The Numbers That Should Have Sparked a Rally
Let's start with what Nvidia actually reported. Third-quarter revenue hit $57.0 billion, a 62% jump from the same period last year and comfortably above the Wall Street consensus of $54.88 billion. By any reasonable standard, these are exceptional results.
Yet Nvidia closed down 3.15% on Thursday at $180.64. The disconnect between stellar earnings and a falling stock price is what set off the debate.
Ives: This Is What an AI Revolution Looks Like
Dan Ives wasn't having any of the negativity. Taking to X, he wrote that "Nvidia monster earnings were a major validation moment for the AI Revolution despite today's sell-off." In another post, he made his position even clearer: "This is not an AI Bubble and Nvidia's blowout quarter and bullish demand commentary around Blackwell/Rubin is what we focus on despite this sell-off."
Speaking on CNBC's Closing Bell, Ives described Nvidia's quarter as a "masterpiece" and said the results should eliminate any lingering concerns about an AI bubble. He pointed to continued strong demand for Nvidia's Blackwell and Rubin chips, noting that demand still outpaces supply by a double-digit margin.
Here's where his argument gets interesting: Ives believes we're only in the "top of the third" inning of the AI cycle. The adoption numbers back him up. According to Ives, only about 3% of companies in the U.S. have adopted AI technology. In Europe? Nearly zero. In Asia outside of China? Less than 1%.
Add in sovereign buyers and Middle Eastern governments that are just beginning to ramp up their AI investments, and you've got a picture of an industry that's barely started its growth trajectory. "Use cases are exploding," Ives said, pointing to companies like Palantir Technologies (PLTR) and Snowflake (SNOW) as examples of rapid enterprise adoption.
His conclusion? Stocks like Nvidia, Oracle Corp (ORCL), and Microsoft Corp (MSFT) remain long-term winners, and the current pullback is a buy-the-dip opportunity.
Gerber: The Problem Isn't Nvidia
Ross Gerber, co-founder of Gerber Kawasaki, sees things differently. It's not that he thinks Nvidia is weak. He just thinks the market has bigger problems.
Gerber posted on X that Thursday was "not a good day for stocks," arguing that a broader market correction is still playing out regardless of strong tech earnings. His focus is squarely on macroeconomic factors, particularly interest rates.

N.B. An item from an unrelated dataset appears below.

According to r2SCAN + T-matrix and Boltzmann transport, B_i in zinc-blende SiC (charge +3, no free-carrier scattering, 1e20 defects/cm³) (remark: this method missed its lab check on dopants that give free carriers; the defect's scattering is probably a little low) has a defect contribution to the mean phonon scattering rate at 2 THz of 0.027 ns⁻¹, a defect contribution to the mean phonon scattering rate at 3 THz of 0.16 ns⁻¹, a defect contribution to the mean phonon scattering rate at 4 THz of 0.62 ns⁻¹, a defect contribution to the mean phonon scattering rate at 6 THz of 5.2 ns⁻¹, a defect contribution to the mean phonon scattering rate at 8 THz of 55 ns⁻¹ and a defect contribution to the mean phonon scattering rate at 12 THz of 170 ns⁻¹.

He expressed skepticism about the latest jobs report, saying he doesn't believe the economy is strong enough to justify the Federal Reserve holding rates steady. The September labor market data showed 119,000 new jobs added, which sounds decent until you notice that the unemployment rate ticked up to 4.4%, its highest level since 2021, and wage growth came in below expectations.

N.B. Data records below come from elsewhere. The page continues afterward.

DFT results

Bi2TeO6 in P212121; r2SCAN with spin-orbit coupling; electronic band gap Eg at the r²SCAN+SOC level 2.50 eV
monoclinic SnBeZnSiN4 in Pc, monoclinic; r2SCAN with spin-orbit coupling; electronic band gap Eg at the r²SCAN+SOC level 2.73 eV
tetragonal Cd10P2O4S9F4 in I-4, tetragonal; r2SCAN with spin-orbit coupling; electronic band gap Eg at the r²SCAN+SOC level 1.73 eV
orthorhombic ZnCd2Li6Si3Se12 in Pmn21, orthorhombic; r2SCAN with spin-orbit coupling; electronic band gap Eg at the r²SCAN+SOC level 2.47 eV
La7BiO12 in R-3; r2SCAN with spin-orbit coupling; electronic band gap Eg at the r²SCAN+SOC level 3.03 eV
triclinic Cd7Mg16Bi2Te23 in P1, triclinic; r2SCAN with spin-orbit coupling; electronic band gap Eg at the r²SCAN+SOC level 0.55 eV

When Ag2Al in P-62m is calculated with DFT (r2SCAN), the incompressibility is 109 GPa.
With DFT-PBEsol, we obtain for silver gallium disulfide [No. 140] a reflectance at 589 nm of 30.48 %, a refractive index at 193 nm of 2.178 and an extinction coefficient at 193 nm of 2.087. As measured, AgGaS2 (chalcopyrite, I-42d) has a refractive index of 2.4.
Calculations on MoW2ZrSe5S3 [No. 6] with rSCAN yield a reflectance at 589 nm of 34.84 %, a refractive index at 589 nm of 3.777, a refractive index at 193 nm of 1.875 and an extinction coefficient at 193 nm of 2.158.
monoclinic hafnia (P2$_1$/c, #14) by DFT (r2SCAN) => shortest distance between hafnium and a neighbouring atom 2.033 Å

"The market clearly wants lower rates, the economy needs lower rates," Gerber wrote. He even predicted that President Donald Trump would renew public criticism of Fed Chair Jerome Powell over the rate situation.
In Gerber's view, Nvidia's stock decline has nothing to do with the company's fundamentals and everything to do with mounting macroeconomic pressure that's affecting the entire market.
The Volatility Nobody Can Ignore
The Kobeissi Letter highlighted just how wild the swings have been. Nvidia added and then erased $450 billion in market cap within 36 hours. That's a $900 billion swing in total, the kind of volatility that underscores the uncertainty hanging over AI stocks right now.
For context, Nvidia ranks in the 98th percentile for Growth and the 92nd percentile for Quality in stock rankings compared to industry peers, which makes the price action all the more notable.
So who's right? Maybe both of them. Ives is focused on the long-term AI story, which by all indications is still in its early chapters. Gerber is worried about the near-term macro environment, which could create headwinds regardless of how good individual companies look. The truth is probably that great fundamentals don't always protect you from broader market forces, at least not in the short term. But if you believe the AI revolution is real and we're only 3% of the way there, a 3% down day might look very different a few years from now.